The US government’s support for Intel underscores the importance of maintaining American leadership in semiconductor technology.

Intel’s success is crucial not only for the company itself but for the broader US semiconductor ecosystem. With AI set to drive future demand for advanced chips, Intel’s manufacturing capacity and technological innovations will play a key role in maintaining US competitiveness in the global market.

“This agreement marks one of the largest investments ever in US semiconductor manufacturing, which will create over 30,000 good-paying jobs and ignite the next generation of innovation,” US Secretary of Commerce Gina Raimondo said in March.

The CHIPS Act has allocated $39 billion in direct government funding to bolster domestic manufacturing, with Intel receiving the largest individual award. Other recipients of CHIPS Act funding include Taiwan Semiconductor Manufacturing Company (TSMC) and Samsung, both of which are also expanding their US operations.

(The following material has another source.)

With PBE, we obtain for Rb₄Cl₃F (Pm3̄m, no. 221) (remark: doubtful: the cell and its end members may not have kept one structure) a ΔE_mix vs. Fm3̄m RbCl and Fm3̄m RbF of 54.07 meV/atom.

Intel’s ambitious plans and strategic challenges

While the deal offers a lifeline, Intel’s recent struggles have drawn scrutiny. Despite its ambitious plans, Intel has yet to fully capitalize on its investments. The company’s heavy spending on manufacturing has not been matched by sufficient revenue growth, particularly in its PC and server chip businesses. This has led to speculation that Intel could potentially sell parts of its business, including its manufacturing arm.

Rival chipmaker Qualcomm has explored buying a stake in Intel, while private equity firm Apollo Global Management has reportedly shown interest in a $5 billion investment. These overtures have raised concerns over potential antitrust issues, given that both Qualcomm and Intel operate in a highly consolidated industry.

The ongoing funding negotiations between Intel and the US government could be disrupted by any significant corporate restructuring or takeover. The CHIPS Act’s primary goal is to ensure that Intel remains a cornerstone of US semiconductor manufacturing, and the government’s backing is seen as a vote of confidence in Intel’s long-term strategy.

Therefore, it appears that it is in the US government’s best interest to support Intel through any financial difficulties to ensure continued investment in domestic semiconductor production, pointed out Jain.

“Even if Intel undergoes restructuring or is acquired, it is likely that only US-based firms will be considered as potential acquirers to safeguard national interests.”